Verified in isolation:
$ python -c "from neo_engine.models import InventorySnapshot; \
s = InventorySnapshot(); s.total_value_rlusd"
AttributeError: 'InventorySnapshot' object has no attribute 'total_value_rlusd'
The confusion is real: the DB column in valuation_snapshots is named total_value_rlusd (no _in_), while the in-memory dataclass field has _in_. The two are inconsistent. _shutdown() picked the DB spelling on a dataclass access.
Why it has been silent since S1¶
The attribute access is inside a try/except block (main_loop.py:655–672) whose handler was:
except Exception as exc:
log.debug("Session close failed — continuing shutdown", extra={"error": str(exc)})
log.debug is filtered out at default log levels. The failure is invisible in every file log, every console log, every telemetry export.
Answers to the four audit questions¶
| # | Question | Answer |
|---|---|---|
| 1 | Is close_session raising an exception on every call? |
No — close_session is never reached. The AttributeError fires on the argument-evaluation line that computes ending_value, before the call. |
| 2 | Is _current_session_id None at shutdown time? |
No. create_session() sets it; nothing else clears it before close_session runs. |
| 3 | Is the DB connection already closed? | No. _state.close() is in a finally block at line 678, strictly after the close_session try/except. Ordering is correct. |
| 4 | Is _transaction() failing in WAL mode? |
No. _transaction() is never entered because close_session() is never called. |
The root cause is simpler than any of the hypotheses — it's a plain attribute typo in a silent-failure code path.
Git blame¶
$ git log -S "total_value_rlusd" -- neo_engine/main_loop.py
7eaed37 2026-04-12 Data: add session tracking for funded runs in stage1 DB
Introduced in the commit that first wired up close_session on shutdown. The bug has been present from the first session the table existed.
The Fix¶
Patch: orion-patches-2026-04-18-session-closure/0001-fix-session-closure-write-ended_at-total_value_in_rl.patch
Branch: fix/session-closure-ended-at — one commit, one production file + one new test file.

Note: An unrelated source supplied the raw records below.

Crystal  Space group  System  Functional  Remark  Result  experiment
monoclinic ordered Mg$_{0.25}$Zn$_{0.75}$O  Pm  pressure: 2 GPa  GW (G0W0@PBE)  -  calculated smallest valence-to-conduction band gap at the same k-point 2.492 eV  Mg0.25Zn0.75O (alloy, wurtzite, P63mc): band gap = 3.8 eV (film, 300 K, optical absorption)
rhombohedral LaYAl$_{2}$O$_{6}$ (lanthanum yttrium aluminum oxide)  R32  (0001) biaxial strain, ε = +1.2%  DFT (PBEsol)  -  harmonic average of the effective mass of holes over crystal directions 0.959 m_0; elastic strain energy 4.034 meV per atom; average in-plane stress (tensile positive) 5.378 GPa  -
orthorhombic B$_{4}$P$_{2}$AsSb  Pmm2  under uniaxial strain of -1% in the [001] direction  DFT (r2SCAN)  without LO-TO splitting  highest-frequency Γ mode without LO–TO splitting 746 cm⁻¹  -
Heusler AuAgZn$_{2}$  -  (001) biaxial strain, ε = +0.8%  SevenNet-l3i5 (machine-learned potential)  -  wavenumber of the lowest-lying optical phonon at the Brillouin zone centre (negative if imaginary) 80.31 cm⁻¹  -
trigonal ZnSiCS  P3m1  -  GW (G0W0@PBE)  -  calculated energy band gap 2.4 eV  -
cubic WN$_{2}$ (tungsten nitride)  Fd-3m  +4.5% strain along the [001] axis, no transverse cell relaxation  PET-MAD-S 1.6 (machine-learned potential)  -  elastic strain energy 19.31 meV per atom; applied uniaxial stress (σ > 0 for tension) 5.282 GPa  -
rhombohedral Sr$_{2}$Hg$_{4}$CdSn intermetallic  R-3m  -  WC  -  electronic density of states near the Fermi level (within about 0.2 eV) 0.493 states/eV per atom  -
tetragonal BaSrZrTiO$_{6}$  P4$_{2}$/m  -  DFT (PBEsol)  -  enthalpy of formation -3.3 eV/atom  -
tetragonal Nd$_{2}$CuO$_{4}$ (neodymium copper oxide)  I4/mmm  under uniaxial strain of +1.5% in the [100] direction  PET-OMat-S (machine-learned potential)  -  V/N 14 A^3/atom  unstrained Nd2CuO4 (I4/mmm): volume = 13.53 Å³/atom (diffraction)
triclinic NiV$_{2}$O$_{6}$  -  -  PBE+U  -  enthalpy of formation -2.1 eV/atom  -
wurtzite BeTe  -  (0001) biaxial strain, ε = -0.75%  GFN1-xTB (tight binding)  -  V/N 21 A^3/atom  -
Al3P2As  P3m1  -  DFT (PBEsol)  -  calculated energy band gap 1.2 eV  -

neo_engine/main_loop.py (line 668)¶
- ending_value=_end_inv.total_value_rlusd if _end_inv else 0.0,
+ # Note: the InventorySnapshot field is `total_value_in_rlusd`. The
+ # prior spelling `total_value_rlusd` (no `_in_`) matches the
+ # valuation_snapshots DB column, not the in-memory dataclass, and
+ # raised AttributeError on every shutdown — silently swallowed by
+ # the debug log below. That caused every session row from S1–S37
+ # to land with ended_at = NULL. Audit: 2026-04-18.
+ ending_value=_end_inv.total_value_in_rlusd if _end_inv else 0.0,
except Exception as exc:
- log.debug("Session close failed — continuing shutdown", extra={"error": str(exc)})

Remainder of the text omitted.